The film opens with an awe-inspiring CGI descent from the heavens to a bustling, stone-paved German town. The costumes and sets don’t connote a definite time, which could be anywhere between Shakespeare’s day and the early 19th century. The opening shot of Dr. Faust (Johannes Zeiler) gruesomely dissecting a corpse, viewed from the penis up to its bowel-less interior, makes it clear this is not going to be a romantic walk through the rose garden. While he hacks away at the body, he debates the exact location of the soul with his assistant, proudly asserting, “the God who shakes me inside is powerless outside of me.” Fighting words, metaphysically speaking.

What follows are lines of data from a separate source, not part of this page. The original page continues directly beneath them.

Simulation summary

1. gaseous GeHEt2, name: diethylhydridogermanium: ωB97M-V without VV10//ωB97X-D3(BJ) (remark: not checked against measurements) mean electronic polarisability at zero frequency 13.0 Å³
2. pristine AlN(101̄0): HSE06 ΔSCF on r2SCAN+rVV10 geometries (remark: its lab check passed, but had no case like this; its calibration, in a metal, may not carry over) interior Al 2p3/2 XPS peak position (ca. 4 Å deep) on a vacuum-referenced binding-energy scale calibrated with one measured line 77.40 eV
3. monoclinic HfO₂ of space group P21/c doped with Al (6.25% of cation sites) and Si (3.12% of cation sites), compensated by vacancies on 1.56% of O sites, σ = 0, single SQS configuration, Hf₂₉Al₂SiO₆₃: r2SCAN+rVV10 (remark: not checked against measurements) Hill bulk modulus, BH 209 GPa, Hill-averaged shear modulus 91 GPa
4. hydroxylated (1̄11) surface of monoclinic HfO₂ with 2.3 terminal and 2.3 bridging OH groups per nm², C atom (in C13H17Hf; bonded to H, 2 C and Hf; one of 8 alike) of the adsorbed product of the step O-H* + Hf(MeCp)2Me(OMe) → O-Hf(MeCp)2Me* + MeOH, adsorbed at an areal density of 0.76/nm²: HSE06 ΔSCF on r2SCAN+rVV10 geometries (remark: its lab check passed, but had no case like this; the product may have lower forms) EB(C 1s) (adsorbate-free surface E_vac = 0, calibrated to one experimental line) 289.59 eV
5. Al- and F-doped o-HfO₂ (Pca2₁), Al on 12.5% of cation sites and F on 6.25% of anion sites, σ = 0, single SQS configuration, Hf₂₈Al₄O₆₀F₄: HSE06 (remark: a more distorted form of the stress-free polar phase is lower) mean strain-clamped static permittivity, electronic plus ionic 22.3, static dielectric tensor component ε11 at fixed strain, with 1 along the long axis a 17.9, strain-clamped static dielectric constant εbb 21.9, εc at fixed strain (static, polar axis) 27.0
6. quartz (silicon(IV) oxide) in P3₂21, No. 154, arsenic-on-silicon substitution complexed with a fluorine-on-oxygen substitution, charge -1, spin 1/2, about C1 symmetry, nucleus: O with 2 Si at 1.60 to 1.61 Å, 3.45 Å from the atom with the most spin: HSE06 (remark: this charge is never the stable one) p-orbital spin population in the atom's PAW sphere 0.003 electrons
7. gaseous Sb(SiH3)3, name: tris(silyl)antimony: r2SCAN-D4//ωB97X-D3(BJ) (remark: not checked against measurements) vertical ionization energy 8.83 eV, IE_ad 7.82 eV, adiabatic electron affinity 0.43 eV, anion vertical electron detachment energy (VEDE) 1.56 eV
8. *MoO₂I₂ → *MoO₂I + *I on Mo(110) predosed with boron to 23.2 atoms nm⁻², cell cross-section 1.12 nm^2: rev-vdW-DF2 (remark: this method missed its lab check on clean surfaces' barriers; the path may rise further; only an estimate, as no saddle converged) activation energy (Ea) relative to the adsorbed reactant state 0.12 eV, transition-state level on the energy profile, with the gas-phase reactant as zero -1.48 eV
9. the gas-phase dissociative ionization e⁻ + MoCl2(NH2) → MoCl2 + NH2⁺ + 2 e⁻: PBE0-D3(BJ)//ωB97X-D3(BJ) (remark: not checked against measurements) minimum energy thermochemically required for the reaction at 0 K 14.70 eV
10. breakdown of HCOOH already adsorbed on ruthenium (0001) into HCO* and OH*: r2SCAN+rVV10//rev-vdW-DF2 (remark: the same calculation in rev-vdW-DF2 missed its lab check) activation energy (Ea) relative to the adsorbed reactant state 0.23 eV, transition-state level on the energy profile, with the gas-phase reactant as zero -0.79 eV
11. In-doped antipolar orthorhombic Pbca Hf₀.₅Zr₀.₅O₂ with 12.5% In on the cation sites and 3.12% charge-compensating O vacancies on the O sites, σ = 0, single SQS configuration, Hf₁₄Zr₁₄In₄O₆₂: LDA (remark: not checked against measurements) total energy relative to the ferroelectric orthorhombic phase (Pca21) -8.2 meV per formula unit
12. amorphous Ga2O3, O atom (neighbours Ga at 1.81 Å (which has 3 O), Ga at 1.89 Å (4 O), Ga at 1.97 Å (6 O); 2.83 Å from the defect) at an O vacancy (charge 0; the missing O was bonded to 3 Ga; nearest metals Ga at 1.3 Å, Ga at 1.8 Å, Ga at 1.9 Å, Ga at 3.2 Å and Ga at 3.4 Å), 1 eV broadening, energy scale calibrated to ZnO's measured peak: r2SCAN with half a core hole (remark: such values missed their lab check; a learned potential made the glass; includes a lasting rearrangement of the glass) O K-edge onset energy (σ = 0.25 Mb) 533.02 eV, O K-edge absorption centroid position in the 528–548 eV window 539.58 eV, energy of the 1st of 4 peaks in the oxygen K-edge X-ray absorption spectrum 535.0 eV, O K-edge absorption peak energy (2nd of 4 peaks) 538.3 eV, hν at O K-edge XAS peak 3 of 4 542.5 eV, 4th peak energy in O K-XANES (of 4 peaks) 546.8 eV
13. neutral Ni atom interacting with a neutral Hf atom in vacuum, pair energy minus the sum of the isolated-atom energies, lowest state found: scalar-relativistic MP2 (remark: not checked against measurements; lacks spin-orbit coupling, which matters here) V(r = 1 Å) 126.3 eV, V(r = 1.1 Å) 73.24 eV, V(r = 1.2 Å) 41.38 eV
14. Sc- and P-codoped o-HfO₂ (Pca2₁), Sc at 9.38% and P at 9.38% of the cation sublattice, zero external stress, one Hf₂₆Sc₃P₃O₆₄ SQS supercell, one domain, index 1 for the long axis and 3 for the polar axis, pointing along P relative to fluorite: HSE06 (remark: not checked against measurements) C11 241 GPa, C22 307 GPa, C33 321 GPa, C23 126 GPa, C13 73 GPa, C12 93 GPa
15. the reaction H2* → 2 H* on Al/Sc-terminated Al3Sc(111) precovered with 10.3 H per nm², 1.16 nm² cell: rev-vdW-DF2 (remark: not checked against measurements) reaction energy with each species adsorbed separately -0.07 eV
16. amorphous oxide with a metal composition of In:Ga:Zn = 5:1:3, In atom (bonded to 5 O; 2.80 Å from the defect) at interstitial H (charge -1; as a hydroxyl; nearest metals Zn at 2.4 Å, Ga at 2.5 Å, In at 2.6 Å, In at 2.7 Å and In at 2.8 Å): LAK on r2SCAN geometries (remark: such values missed their lab check, which had only other elements; a learned potential made the glass; metals trap two of the electrons, and in HSE06 such forms are almost never as stable as charge +1; the sign means little, as η is near 1) C_Q(¹¹⁵In) 39 MHz
17. gas-phase fragmentation reaction [CF₃CH₂OH]⁺ → [CH₂OH]⁺ + CF₃, parent molecule: 2,2,2-trifluoroethanol: ωB97M-V//ωB97X-D3(BJ) (remark: not checked against measurements) dissociation energy (T = 0 K) 0.64 eV
18. one Ir adatom on unpassivated Ge(100) with buckled Ge–Ge dimers in a p(2×2) arrangement, surface reaction allowed: GGA-PBEsol (remark: the same calculation in r2SCAN+rVV10 missed its lab check; it reacts with the surface, and a lower structure may well be missing) E_bind vs. free atom (> 0 if bound) 6.54 eV
19. a-InGaZnO₄ (low density, 5.24 g/cc), O atom (bonded to 2 In, 1 Ga and 1 Zn; 2.53 Å from the defect) at an O vacancy holding two H (charge 0; as two H on metals; the missing O was bonded to 2 In and 2 Zn; nearest metals Zn at 2.1 Å, In at 2.2 Å, Zn at 2.6 Å, In at 3.2 Å and Ga at 3.4 Å): LAK on r2SCAN geometries (remark: such values missed their lab check; a learned potential made the glass; includes a lasting rearrangement of the glass) electric quadrupole coupling constant C_Q of the O-17 nucleus 0.80 MHz
20. RuAl (ruthenium monoaluminide) in Pm3̄m, No. 221, aluminum-site vacancy: r2SCAN + dilute-defect thermodynamics with r2SCAN vibrations (remark: this method missed its lab check on diffusion in compounds; uses lower magnetic states in which it wasn't relaxed) log₁₀ of the thermal-equilibrium defect concentration per lattice site at 400 °C at exact stoichiometry -23.6, log10 ceq (per lattice site) at 400 °C, Al-rich by 0.2 at.% -25.5, log10 ceq (per lattice site) at 400 °C, Ru-rich by 0.2 at.% -21.6
21. alpha-aluminum(III) oxide, carbon-on-aluminum substitution, off-centre C configuration, q = +1, n_def = 1 × 10^20 cm^-3, phonon–electron scattering omitted: r2SCAN + T-matrix and Boltzmann transport (remark: this method missed its lab check on dopants that give free carriers; the defect's scattering is probably a little low) κL (⊥ c, 300 K) 30.0 W m⁻¹ K⁻¹, lattice thermal conductivity along the c axis at room temperature 30.8 W m⁻¹ K⁻¹
22. Ir (iridium) in Fm3̄m, No. 225, sodium impurity atoms dissolved: r²SCAN (remark: this method missed its lab check on differences between solutes) equilibrium activation enthalpy of vacancy-assisted diffusion, with its most stable site as the zero of energy 4.11 eV
23. neutral V atom interacting with a neutral Cs atom in vacuum, for the lowest-energy unrestricted determinant found: scalar-relativistic r2SCAN expectation value of S² at a separation of 0.7 Å 0.00, expectation value of S² at a separation of 0.8 Å 0.00, expectation value of S² at a separation of 0.9 Å 0.00, expectation value of S² at a separation of 1 Å 2.02, expectation value of S² at a separation of 1.1 Å 2.01, expectation value of S² at a separation of 1.2 Å 6.01
24. zinc-doped Hf₀.₅Zr₀.₅O₂, monoclinic P21/c polymorph, 3.12% cation-site substitution, 1.56% of O sites vacant as compensation, σ = 0, single SQS configuration, Zr₁₆Hf₁₅ZnO₆₃: r2SCAN+rVV10 Q_Bader(Zn), mean 1.37 e, Q_Bader(Hf), mean 2.72 e, Q_Bader(Zr), mean 2.68 e, Q_Bader(O), mean -1.35 e
25. NbVP in Pnma, r2SCAN structure, axes b < a < c: r²SCAN ρ₀λ product along a (constant mean free path approximation) 9.43 ×10⁻¹⁶ Ω m², ρ₀λ product along b (constant mean free path approximation) 12.4 ×10⁻¹⁶ Ω m², c-axis ρ₀λ figure of merit in the constant-mean-free-path approximation 14.0 ×10⁻¹⁶ Ω m², resistivity-mean free path product ρλ in the constant-λ approximation (from the orientationally averaged conductivity) 11.6 ×10⁻¹⁶ Ω m²
26. cubic boron monoarsenide in F4̄3m, No. 216, carbon-on-arsenic substitution, atoms exchanged with reservoirs of the pure elements: rev-vdW-DF2 with HSE06 band edges (remark: not checked against measurements) formation energy with the Fermi level at midgap 1.10 eV, lowest-formation-energy charge state at midgap -1 e
27. S solute atom in the Σ7 (321)/[1̄11] symmetric tilt GB in face-centred cubic Rh, solute replacing Rh at 0.5 Å from the GB plane, coverage of 1 atom per 0.81 nm²: r²SCAN (remark: this method missed its lab check) E_seg relative to a substitutional site in bulk Rh (negative if bound) -1.55 eV
28. Ag (single atom) / free-standing pristine 1L 1T-TiS₂, at the saddle point for penetration through the sheet: r2SCAN+rVV10 distance of the atom from the monolayer mid-plane 0.18 Å, QTAIM charge of Ag 0.27 e, Ag magnetic moment (Hirshfeld) 0.01 μ_B, total spin moment M_tot 0.98 μ_B, d_min(Ag–S) 2.38 Å, d_min(Ag–Ti) 2.48 Å
29. amorphous Ta₂O₅ with 4.7 OH per 100 Å² of surface, reaction [C2H5O]* + MoCl5 → Cl* + [C2H5O]MoCl4 at a full inhibitor layer of ethanol (bound by EtOH + OH* → C2H5O* + H2O; 4.7 per nm²), less one molecule per cell,, surface cell area 1.27 nm², p = 10 Pa: transition-state theory on HSE06-D3(BJ)//r2SCAN+rVV10 (remark: not checked against measurements; in the adsorbed product the ligand only bridges to the surface; one patch of a glass that a learned potential made; the separated products may be too high; the slab has a lower form; with estimated vibrations) Ea for desorption of the gaseous product (Arrhenius, 400 °C) 0.88 eV, log10 of the desorption rate constant of the gaseous product in s⁻¹ at 400 °C 11.9
30. cyclo[CH₂CH₂CH₂CHCHCH](ads) on Al₃Ti(110), Al-terminated: rev-vdW-DF2 q_ads (Bader) -0.81 e, ΔΦ (after minus before adsorption) at one adsorbate per 1.4 nm² -0.30 eV, highest harmonic vibrational frequency of the adsorbate 3036 cm^-1
31. InSb (indium monoantimonide), arsenic-on-indium substitution: HSE06 shortest As–Sb bond length, q = +2 2.74 Å, displacement of As from the lattice site in charge state +2 0.00 Å
32. neutral N atom interacting with a neutral Se atom in vacuum, for the lowest-energy unrestricted determinant found: scalar-relativistic r2SCAN expectation value of S² at a separation of 0.125 Å 3.75, expectation value of S² at a separation of 0.15 Å 3.75, expectation value of S² at a separation of 0.2 Å 3.75, expectation value of S² at a separation of 0.25 Å 3.76, expectation value of S² at a separation of 0.3 Å 3.75, expectation value of S² at a separation of 0.35 Å 0.77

Torrents of dialogue pour out, making it necessary for non-German speakers to speed-read through cascading subtitles. This is far from a dull, academic work and the fast-paced talk is matched by swiftly changing scenes full of vibrant visuals. Life bubbles out of each frame in a grungy, foul-smelling rush.
Hunger drives the good doctor to visit a chattyold money-lender (Anton Adasinskiy) whose cobwebby shop is full of strange objects. He rejects all the trifles Faust offers to pawn, finally getting the doctor’s “autograph” in blood. Though he modestly denies he’s the devil, when he strips naked to bathe in front of dozens of washerwomen his body is as lumpy as an alien’s and, telling detail, his miniscule male organ is placed in the back, where a tail might be expected.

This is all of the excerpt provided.